The left and liberal commentators have been particularly guilty of allowing their descriptions of her to verge on derogatory. Why describe her as a ‘fembot’? Sure, many of her semi-naked photo shoots see her holding poses that must have given her cramp, but why is an image of a woman in her pants so worthy of mockery? She may wear more foundation than you and be married to a man with whom you disagree with every fibre of your being (and who also wears more foundation than you), but that doesn’t necessarily make her cold and sinister. Her heart still beats. She still lives, breaths and feels. Those who don’t denigrate her project an even more troublesome narrative onto her: the one in which she is a victim, waiting to be saved.
Because we know (relatively) little about Melania Trump, she doesn’t fit neatly into the popular taxonomy of women established by mainstream thinking. We like a good story; we need narratives in order to understand people. Melania’s back story is compelling. It wouldn’t be out of place in Scandal. In fact, it provides enough fodder for a feature film in its own right. From communist country tower block to the White House via Park Avenue, she speaks six languages and married one of the world’s most infamous men before becoming America’s first lady despite not really seeming particularly enthralled by the position. However, beyond that she has deliberately remained something of a blank canvas.
Of course, it’s troubling that a woman would choose to marry a man who says and does sexist things more often than most people go to the toilet. There’s no doubt that it’s difficult to understand. There’s no question that it’s troubling. There’s no debate to be had about whether or not it’s feminist (it’s not).

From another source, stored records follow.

Calculated properties

Calculations on orthorhombic SrCaO₂ (space group Pnma) with r2SCAN+D3(BJ)-ATM yield an average electron effective mass of 0.61 mₑ.
Calculations on monoclinic Ba₄Tl₃InSb₄ (space group Cm) with r²SCAN (remark: doubtful) yield an average electron effective mass of 0.48 mₑ.
Calculations on tetragonal Cs₅AuO₂S (space group P4/mmm) with r²SCAN yield an average electron effective mass of 1.00 mₑ.
Calculations on BaSr3Te4 (space group Cmmm) with r²SCAN (remark: doubtful) yield an average electron effective mass of 0.37 mₑ.
With LDA, we obtain for tetragonal CuScGeS₄ (space group I-4) an average electron effective mass of 0.99 mₑ.
With WC, we obtain for hexagonal KCaYF₆ (space group P-6) an average electron effective mass of 0.69 mₑ.
With GGA-PBEsol, we obtain for rhombohedral La₂Sc₂InN₅ (space group R3m) an average electron effective mass of 0.45 mₑ.
With GGA-PBEsol, we obtain for orthorhombic Al₃NP₂ (space group Imm2) (remark: doubtful: the gap is so narrow that the bands may be inverted) an average electron effective mass of 0.34 mₑ.
With GGA-PBEsol, we obtain for orthorhombic MgCdZn₄Te₆ (space group Pmm2) an average electron effective mass of 0.09 mₑ.
With r²SCAN, we obtain for orthorhombic Pb₃HgSeTe₃ (space group Amm2) an average electron effective mass of 0.22 mₑ.
With HSE12, we obtain for tetragonal Rb₂AlH₅ (space group P4/mmm) an average electron effective mass of 0.50 mₑ.
Calculations on Ba3S2Se (space group P-3m1) with LDA yield an average electron effective mass of 0.38 mₑ.
Calculations on tetragonal KLi₂SeCl (space group I4mm) with LDA yield an average electron effective mass of 0.41 mₑ.
With GGA-PBEsol, we obtain for orthorhombic LiMgGaO₃ (space group Imm2) an average electron effective mass of 0.33 mₑ.
Calculations on monoclinic ZrSnS₃Se (space group C2/m) with HSE yield an average electron effective mass of 0.24 mₑ.
With GGA-PBEsol, we obtain for hexagonal LiICl₂ (space group P6₃/mmc) an average electron effective mass of 0.51 mₑ.
Calculations on tetragonal Rb₂Sc₂F₄Br₃Cl (space group I4mm) with HSE (remark: doubtful) yield an average electron effective mass of 3.24 mₑ.
Calculations on orthorhombic Sr₂CaF₆ (space group Immm) with TASK (remark: doubtful) yield an average electron effective mass of 0.65 mₑ.
Calculations on ScPO4 (space group P21/c) with HSE (remark: doubtful) yield an average electron effective mass of 0.83 mₑ.
With r²SCAN, we obtain for Li2CdGeSe2S2 (space group P1) (remark: doubtful) an average electron effective mass of 0.35 mₑ.
With GGA-PBEsol, we obtain for tetragonal Sn₄GeTe₅ (space group I4) (remark: doubtful: the gap is so narrow that the bands may be inverted) an average electron effective mass of 0.12 mₑ.
Calculations on Ba2YAgO4 (space group P4/mmm) with r²SCAN yield an average electron effective mass of 1.21 mₑ.
Calculations on NbIrSn (space group F-43m) with mBJ yield an average electron effective mass of 0.24 mₑ.
Calculations on triclinic Li₂HgCl₃I (space group P1) with GGA-PBEsol yield an average electron effective mass of 0.51 mₑ.
With GAM, we obtain for KNaSe (space group P4/nmm) an average electron effective mass of 0.25 mₑ.
With optB88-vdW, we obtain for Ag4Al4S5O3 (space group P1) an average electron effective mass of 0.27 mₑ.
Calculations on rhombohedral Rb₃K₂AgBiSb (space group R3m) with GGA-PBEsol yield an average electron effective mass of 0.14 mₑ.
Calculations on rhombohedral Ca₂Zn₃S₄Te (space group R3m) with r²SCAN yield an average electron effective mass of 0.24 mₑ.
Calculations on trigonal Y₂Se₂Te (space group P-3m1) with GGA-PBEsol yield an average electron effective mass of 0.39 mₑ.
Calculations on monoclinic MgBeZn₄Se₂Te₄ (space group Cm) with r2SCAN+D3(BJ)+SOC yield an average electron effective mass of 0.16 mₑ.
With r²SCAN, we obtain for monoclinic Cs₂KNa₃H₄F₂ (space group C2) an average electron effective mass of 0.65 mₑ.
Calculations on trigonal Al₄P₃As (space group P3m1) with rev-vdW-DF2 yield an average electron effective mass of 0.34 mₑ.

Computed values

DFT-PBE gives Ga<sub>4</sub>Bi<sub>3</sub>P (space group P-43m) (constrained to the Ga<sub>4</sub>Sb<sub>3</sub>P lattice) a nearest-neighbor distance averaged over all atoms of 2.516 Å and an average of the 4 shortest interatomic distances from the Bi site of 2.689 Å.

DFT-PBEsol predicts that Si<sub>8</sub>Ge<sub>7</sub>C (space group F-43m) (+2% biaxial strain parallel to (001), zero out-of-plane strain) has a nearest-neighbor distance averaged over all atoms of 2.290 Å, a min. Ge–1NN distance of 2.374 Å and a longest Ge bond length in the first coordination shell of 2.479 Å.

DFT-PBE predicts that HfVO<sub>4</sub> (space group P-4m2) (constrained to the HfSnO<sub>4</sub> lattice) has a nearest-neighbor distance averaged over all atoms of 2.001 Å and an average of the 4 shortest interatomic distances from the V site of 1.977 Å.

DFT-PBE gives Ba2ZrRuO6 (space group Cmmm) (on the lattice of Ba2TiRuO6) a nearest-neighbor distance averaged over all atoms of 2.156 Å and an average of the 6 shortest interatomic distances from the Zr site of 2.028 Å.

DFT-PBEsol gives LiNbO3-type lithium tantalate (+2% [11-20] uniaxial strain, lateral dimensions fixed) a nearest-neighbor distance averaged over all atoms of 1.952 Å, a min. O–1NN distance of 1.920 Å and a longest O bond length in the first coordination shell of 2.317 Å.

DFT-PBE predicts that IrSnO<sub>4</sub> (space group Cmmm) (+3% biaxial strain parallel to (100), zero out-of-plane strain) has a nearest-neighbor distance averaged over all atoms of 2.050 Å, a min. Ir–1NN distance of 2.019 Å and a longest Ir bond length in the first coordination shell of 2.067 Å.

DFT-PBE gives BaCaTi2O6 (space group P4/mmm) (+5.4% shear strain between [110] and [001]) a nearest-neighbor distance averaged over all atoms of 2.077 Å, a min. Ti–1NN distance of 1.894 Å and a longest Ti bond length in the first coordination shell of 2.064 Å.

DFT-PBE predicts that PdAgAuIn (space group P3m1) (constrained to the PdAgCuIn lattice) has a nearest-neighbor distance averaged over all atoms of 2.738 Å and an average of the 12 shortest interatomic distances from the Au site of 2.926 Å.

DFT-PBEsol predicts that W<sub>2</sub>MoN<sub>3</sub> (space group P-6m2) (-3% [1-100] uniaxial strain, lateral dimensions fixed) has a nearest-neighbor distance averaged over all atoms of 2.134 Å, a min. Mo–1NN distance of 2.180 Å and a longest Mo bond length in the first coordination shell of 2.200 Å.

DFT-r2SCAN gives SnGeSi (space group P3m1) (-3% [11-20] uniaxial strain, lateral dimensions fixed) a nearest-neighbor distance averaged over all atoms of 2.490 Å, a min. Ge–1NN distance of 2.397 Å and a longest Ge bond length in the first coordination shell of 2.620 Å.

DFT (LDA) gives Ti2Ge2SeS (space group P4mm) (on the lattice of Zr2Ge2SeS) a nearest-neighbor distance averaged over all atoms of 2.659 Å and an average of the 9 shortest interatomic distances from the Ti site of 2.774 Å.

DFT (LDA) gives ZrCo<sub>6</sub>Ge<sub>6</sub> (space group P6/mmm) (+1.6% biaxial strain parallel to (11-20), zero out-of-plane strain) a nearest-neighbor distance averaged over all atoms of 2.437 Å, a min. Co–1NN distance of 2.406 Å and a longest Co bond length in the first coordination shell of 2.598 Å.

DFT-PBE gives Ge<sub>2</sub>BiSb<sub>3</sub>Te<sub>8</sub> (space group R3m) (+1% biaxial strain parallel to (0001), zero out-of-plane strain) a nearest-neighbor distance averaged over all atoms of 3.040 Å, a min. Bi–1NN distance of 3.094 Å and a longest Bi bond length in the first coordination shell of 3.373 Å.

DFT (LDA) predicts that Li<sub>7</sub>TaO<sub>6</sub> (space group R3) (+4.5% [0001] uniaxial strain, lateral dimensions fixed) has a nearest-neighbor distance averaged over all atoms of 1.907 Å, a min. Li–1NN distance of 1.848 Å and a longest Li bond length in the first coordination shell of 2.072 Å.

r2SCAN+rVV10 gives GaGe<sub>2</sub>SbTe<sub>5</sub> (space group P3m1) (constrained to the ScGe<sub>2</sub>SbTe<sub>5</sub> lattice) a nearest-neighbor distance averaged over all atoms of 2.918 Å and an average of the 6 shortest interatomic distances from the Ga site of 2.928 Å.

DFT-PBE gives Cs<sub>3</sub>NbAl<sub>2</sub>C<sub>3</sub> (space group P-62m) ([1-100], [11-20] shear strain component = +4.5%) a nearest-neighbor distance averaged over all atoms of 2.521 Å, a min. C–1NN distance of 2.024 Å and a longest C bond length in the first coordination shell of 2.119 Å.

* TiCo2Al2 (#139): PBE lowest optical phonon at the zone centre (negative if imaginary) 157.6 cm⁻¹
* Cs3ZnBr5 (I4/mcm), -1.5% biaxial strain in the (001) plane: LDA (remark: doubtful) hole mass (harmonic mean over directions) 2.071 m_e
* AlSiGeTaO8 (#119), biaxially strained by -0.5% in the (001) plane: LDA mean electron effective mass 0.91 electron masses
* Os (P63/mmc): PBE density of states within about 0.2 eV of the Fermi level 0.599 states/eV per atom, mean Fermi velocity 7.898 10⁵ m/s
* HgZnS2 (#3), ε_[001] = -1.2%, uniaxial: PBEsol lattice constant a 6.846 Å, lattice constant b 3.912 Å, lattice constant c 8.847 Å, density 6.940 g/cm³, mean distance to the nearest neighbour 2.376 Å, shortest distance from S to its first shell of neighbours 2.291 Å
* BiVO3 (#160): PBE net magnetic moment 0.4 μB per atom
* In2GaAlP4 (#82), (100) in-plane biaxial strain of +2%, no out-of-plane cell relaxation: PBEsol mean distance to the nearest neighbour 2.441 Å, shortest distance from Ga to its first shell of neighbours 2.397 Å, longest distance from Ga to its first shell of neighbours 2.398 Å
* TiAl3N4 (#215): WC density of states within about 0.2 eV of the Fermi level 0.460 states/eV per atom
* IrCo3 (#187), biaxially strained by +2% in the (0001) plane: WC density of states within about 0.2 eV of the Fermi level 1.322 states/eV per atom, mean Fermi velocity 2.529 10⁵ m/s, spin polarisation near the Fermi level 0.85 %, largest spin moment on one atom 1.712 μB
* Pd2AgAu (Fm-3m): PBEsol bulk modulus 169 GPa
* ZrHf3O8 (C222): PBE mean electron effective mass 0.62 electron masses
* Mg4Hf2SiGeN8 (#1): PBEsol mean electron effective mass 0.32 electron masses
* WMoS2Se2, sheet, +0.8% biaxial strain in its plane: PBE lowest optical phonon at the zone centre (negative if imaginary) 62.12 cm⁻¹
* Mo3ZnN (#221): PBE density of states within about 0.2 eV of the Fermi level 0.683 states/eV per atom
* Cd4Zn3Te7 (#44): PET-OMAD-S+D3(BJ) (machine-learned potential) formation energy -0.3 eV per atom
* NaMoSe3 (#221): LDA bulk modulus 79 GPa
* Ni8GeSi7 (#146): SevenNet-l3i5 (machine-learned potential) bulk modulus 173 GPa
* BaPd2P2 (#123): r2SCAN formation energy -0.9 eV per atom
* spinel cadmium gallium oxide: PBE shear modulus (Hill average) 54.08 GPa, Young's modulus (Hill average) 145.3 GPa, elastic constant C11 192.0 GPa, elastic constant C12 135.4 GPa, elastic constant C44 83.26 GPa
* BaCa2Ti3O9 (#65): PBEsol mean electron effective mass 0.54 electron masses
* SbI3 (P63), -3.6% uniaxial strain along [11-20]: rev-vdW-DF2 computed band gap 1.2 eV [experiment: unstrained SbI3 (R-3): band gap 2.1 eV (single crystal, 295 K, optical absorption)]
* Pb2Nb2O7 pyrochlore: HSE06@PBE computed smallest direct gap 2.668 eV
* CdSnO2 (#11): LDA computed band gap 0.5 eV
* TaNbC2 (#166): PBE (remark: without LO-TO splitting) highest zone-center phonon frequency 653 cm⁻¹
* Al6Se7 (P21/m), on the lattice of In6Se7: PBE computed smallest direct gap 0.494 eV
* MgCdCl4, 2D sheet, uniaxial strain εyy = +1%, y in-plane and ⊥ shortest lattice vector: PBE+D3(BJ) electron affinity 3.5 eV
* MnCoNiPb (#216): rVV10 computed band gap 0.0 eV
* Fe2SbCl, 2D sheet: PBEsol (remark: doubtful) work function 4.9 eV
* MoPt2-type VNi2, biaxially strained by +0.75% in the (010) plane: PBEsol density of states within about 0.2 eV of the Fermi level 0.864 states/eV per atom, mean Fermi velocity 3.416 10⁵ m/s, energy relative to the unstrained cell 0.781 meV/atom, mean in-plane stress, positive in tension 1.517 GPa
* PdPt (#123), constrained to the NiPt lattice: PBE density of states within about 0.2 eV of the Fermi level 1.322 states/eV per atom, mean Fermi velocity 4.380 10⁵ m/s
* MgZn3O4 (#156), biaxially strained by -0.8% in the (0001) plane: r2SCAN hole mass (harmonic mean over directions) 0.779 m_e, energy relative to the unstrained cell 0.957 meV/atom, mean in-plane stress, positive in tension -1.683 GPa
* Sc2GaB3N6 (Cm): optB88-vdW formation energy -1.0 eV per atom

Calculated properties

rVV10 gives MoPd (Pmma, no. 51) a ΔHf of 0.01 eV/atom.
DFT (r2SCAN) gives Be6S5O (P31m) (+1.6% biaxial strain in the (0001) plane) a softest optical mode frequency at q = 0 (negative if unstable) of 182.8 cm⁻¹, a direction-averaged optical dielectric constant of 4.835, an isotropically averaged refractive index n(λ → ∞) of 2.199 and a Δn (ne − no) of 0.013.
HISS predicts that L12 Pt3In (Pm-3m) (+0.8% biaxial strain in the (111) plane) (remark: without LO-TO splitting) has a highest Γ-point phonon frequency of 189 cm⁻¹.
DFT (PBEsol) gives Tl₂MnCl₅Br (I4mm, no. 107) an elastic Debye temperature θD of 148.3 K.
HSE06+D3 gives carbon diselenide (Cmce, no. 64) (at a pressure of 3 GPa) (remark: doubtful: two programs disagree under rVV10) a cell parameter a of 6.032 Å and a b-axis lattice constant of 5.393 Å.
hybrid DFT (HSE06) predicts that Ba₃SrNb₂O₉ (P3̄m1, no. 164) (+3% strain along [112̄0], no Poisson relaxation) has a calculated min. direct gap of 4.386 eV.
DFT (r2SCAN) gives B₅AlAs₂Sb₄ (P3m1, no. 156) a density of electronic states g(E) within roughly 0.4 eV on either side of the Fermi level of 0.137 states/eV per atom.
DFT (PBEsol) gives Sc₃Co₂Ga (P4/mmm, no. 123) (uniaxial strain ε = -1.2% along [001]) a softest optical mode frequency at q = 0 (negative if unstable) of 97.66 cm⁻¹.
hybrid DFT (HSE06) gives AgRhO₂ (P6₃/mmc, no. 194) a calculated energy band gap of 2.18 eV. When AgRhO2 (R-3m) is measured, the optical gap is 1.7 eV (the onset of absorption, at an unstated temperature, by diffuse reflectance, on a powder in KBr).
rMS-RPBEl gives B₃Al₂P₂Sb₃ (R3m, no. 160) an effective mass of electrons of 0.35 m_0.
DFT (r2SCAN) predicts that BaNiO3 (P63mc) (+1.5% uniaxial strain along [11-20]) (remark: doubtful) has an atomic volume of 13.3 Å3/atom. Measurements on unstrained BaNiO3 (P63mc) find a volume of 13.20 Å³/atom (diffraction).
DFT (r2SCAN) gives wurtzite zinc telluride (P6₃mc, no. 186) (uniaxial strain ε = +1.5% along [112̄0]) (remark: doubtful: the differences between the cells may be largely numerical noise or rounding) a mean κ_lat (T = 300 K) of 14.77 W m⁻¹ K⁻¹, a κ_lat ⊥ c at 300 K of 14.76 W m⁻¹ K⁻¹, a c-axis phonon thermal conductivity κph at T = 300 K of 14.78 W m⁻¹ K⁻¹ and a direction-averaged lattice contribution to the thermal conductivity at 300 K with every element isotopically pure of 15.32 W m⁻¹ K⁻¹. In the lab, unstrained ZnTe (F-43m) shows a thermal conductivity of 0.18 W/(cm K) (300 K, lattice part). In the lab, unstrained ZnTe (cubic, F-43m) shows a thermal conductivity of 0.18 W/(cm K) (300 K).
PET-OMAD-S (machine-learned potential) gives InAl2As3 (Imm2) an atomic volume of 24.5 Å3/atom.
DFT (PBEsol) gives BeCd₂ZnSe₄ (R3m, no. 160) a ΔHf of -0.57 eV/atom.
HSE12 gives ScZrRuCu (P4mm, no. 99) a calculated energy band gap of 0.00 eV.
r²SCAN+SOC predicts that Rb₂PbBrI₃ (Immm, no. 71) has a ΔHf of -1.44 eV/atom.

Melania Trump poses more questions than she answers. She says little, looks awkward and doesn’t want to live in the White House. She does, to all intents and purposes, seem to be opting out of public life beyond what is absolutely required of her. For all we know she cringes every time Donald Trump enters a room and has had to mute him on Twitter. But, equally, perhaps she’s just fine with living her life in New York while her husband does his thing in another state. Maybe Melania really does like Donald ‘the way he is’. But, surely, trying to fathom the inner workings of a situation that is so bizzare, so far removed from most people's lives and so extraordinary is pointless. All bets are off; the normal rules don't apply here. There is no real precedent, no comparison to be made.
In the age of oversharing her reluctance to tell us what’s on her mind and general air of reticence makes people more uncomfortable than they would be if she did a tell all interview about hopes and dreams, fear and insecurities and what sort of tampons she favours.
I’d like to think that Melania is appalled that her husband wants to appoint pro-life judges to America’s Supreme Court, but the chances are we’ll never know. Until she talks out or does anything as first lady, we should stop trying to give her a story just because she won’t tell us one. As she said herself ‘our culture has gotten too mean and too rough’so let’s wait before we decide who she is and what she’s about.
It’s awkward, it’s disappointing and it’s archaic. She isn’t Hillary and she isn’t Michelle Obama but, whether we like it or not, as intersectional feminist Bell Hooks says ‘feminism is for everybody’ and hypocrisy is a very bad look.